With a smash - half of the props supporting their percussive gleanings
from the garbage cans collapsed as the first cudgels crashed steel - the
SPKers started off (literally) in a blaze of flames that had the audience
recoiling from the stage as their glad-rags wilted under the assault.
Sinan's voice is improving steadily, finding new strenght to propel
her mournful howlings. As the 'Metal Dance' single steadily outsells the
Smiths (honest!), SPK are beginning to crush the commerciality they once
aspired to with their bare fists. You build it up, and then you knock it
down...
Tonight saw the metal-pop bastard well and truly ABORTED, and an orgy
of fire, sweat and blood erected in its place. The 'songs' (ha ha; words
often fall apart) screamed upwards, eventually collapsing as their internal
energy tore them apart. 'Haiti' signified the lull before the storm, an
ungodly chant, a celebration of stalking night and jungle, the locusts
descending. In Haiti, zombies walk and the West meets its nemesis...

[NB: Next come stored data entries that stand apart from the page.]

Formula  Symmetry  Case  experimental value  Theory  Remark  Result
chalcostibite CuSbS2  -  pressure: 1.5 GPa  CuSbS2 (Pnma): a = 6.018, b = 3.796, c = 14.495 Å (diffraction, on the paper's own axes); CuSbS2 (orthorhombic, Pnma) at ambient pressure: density 4.98 g/cm³  HSE06 hybrid DFT  -  lattice constant a 5.998 Å; length of lattice vector b 3.773 Å; lattice parameter c 14.39 Å; density ρ 5.086 g/cm^3; average nearest-neighbor distance 2.338 Å; smallest first-neighbour distance of sulfur 2.300 Å
Ti2SnPtS8  P3m1  -  -  r2SCAN+rVV10  -  lattice constant a 3.516 Å; lattice parameter c 22.73 Å; density ρ 4.544 g/cm^3; average nearest-neighbor distance 2.452 Å
Y2TaCo2  Immm  +3% (001) biaxial strain  -  r2SCAN meta-GGA  doubtful  lattice constant a 3.925 Å; average nearest-neighbor distance 2.680 Å; smallest first-neighbour distance of tantalum 2.488 Å; maximum distance from Ta to its first-shell neighbors 2.488 Å
Mg2Pd2Ga  Immm  -  -  DFT (PBEsol)  -  lattice constant a 4.053 Å; length of lattice vector b 5.505 Å; lattice parameter c 7.691 Å; density ρ 6.410 g/cm^3; average nearest-neighbor distance 2.588 Å
Ca2CuF8  C2/m  +2% (010) biaxial strain  -  r2SCAN meta-GGA  -  lattice constant a 9.670 Å; length of lattice vector b 7.123 Å; lattice parameter c 4.528 Å; density ρ 3.353 g/cm^3; average nearest-neighbor distance 1.988 Å; smallest first-neighbour distance of calcium 2.261 Å
CuCoSnSe4  Imma  +1% (001) biaxial strain  -  HSE06 hybrid DFT  -  lattice constant a 7.450 Å; length of lattice vector b 7.614 Å; lattice parameter c 10.43 Å; density ρ 6.256 g/cm^3; average nearest-neighbor distance 2.469 Å; smallest first-neighbour distance of selenium 2.418 Å
FeNi6Ge  P4/mmm  -  -  DFT (PBEsol)  -  lattice constant a 3.514 Å; lattice parameter c 6.999 Å; density ρ 9.236 g/cm^3; average nearest-neighbor distance 2.465 Å; smallest first-neighbour distance of germanium 2.485 Å; maximum distance from Ge to its first-shell neighbors 2.501 Å
CdSnSTe  Cm  -  -  DFT (PBEsol)  -  lattice constant a 14.20 Å; length of lattice vector b 8.303 Å; lattice parameter c 8.249 Å; density ρ 6.476 g/cm^3; average nearest-neighbor distance 2.821 Å; lattice parameter β (conventional cell) 124.5 °
Pd2NiSi4  C2/m  -  -  r2SCAN meta-GGA  -  lattice constant a 6.429 Å; length of lattice vector b 3.712 Å; lattice parameter c 8.937 Å; density ρ 6.157 g/cm^3; average nearest-neighbor distance 2.393 Å; lattice parameter β (conventional cell) 103.9 °
HfTi2N2  Immm  -  -  r2SCAN meta-GGA  -  lattice constant a 3.120 Å; length of lattice vector b 4.107 Å; lattice parameter c 9.602 Å; density ρ 8.159 g/cm^3; average nearest-neighbor distance 2.098 Å
CoNiGeSi3  R3m  -  -  r2SCAN meta-GGA  -  lattice constant a 3.813 Å; lattice parameter c 18.81 Å; density ρ 5.775 g/cm^3; average nearest-neighbor distance 2.302 Å
Nb2GaC MAX phase  P63/mmc  uniaxially strained by +0.5% along [0001]  unstrained Nb2GaC (H phase (Cr2AlC type), P63/mmc): a = 3.13 Å; unstrained Nb2GaC (P63/mmc): density 7.73 g/cm³ (theoretical density from lattice parameters)  r2SCAN meta-GGA  -  lattice constant a 3.132 Å; lattice parameter c 13.62 Å; density ρ 7.678 g/cm^3; average nearest-neighbor distance 2.347 Å; smallest first-neighbour distance of gallium 2.830 Å; maximum distance from Ga to its first-shell neighbors 3.132 Å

The 'single' followed - 'Metal Dance'. Or, rather, what remained of
the single. Like Alien bursting from the inside, the thunder and the storm
have broken out of the tune's insipid confines, littering the stage with
flame and yet more flame.
Then into a schizoid 'Will To Power': sparks shower the audience. Derek
pounds steadily on while Murphy reaches what seems to be new heights of
ecstasy as he gradually dissolves into the metal.
Some foolhardy soul has Sinan light his cigarette with her mini-flamethrower
... going where angels fear to tread indeed.
With blood on their hands, SPK are dragged back to 'Walk On Dead Steps'.
Everything collapses, bodies and metal, flying shards splinter the huddled
audience.
And who was that mysterious entity that joined them for the encore?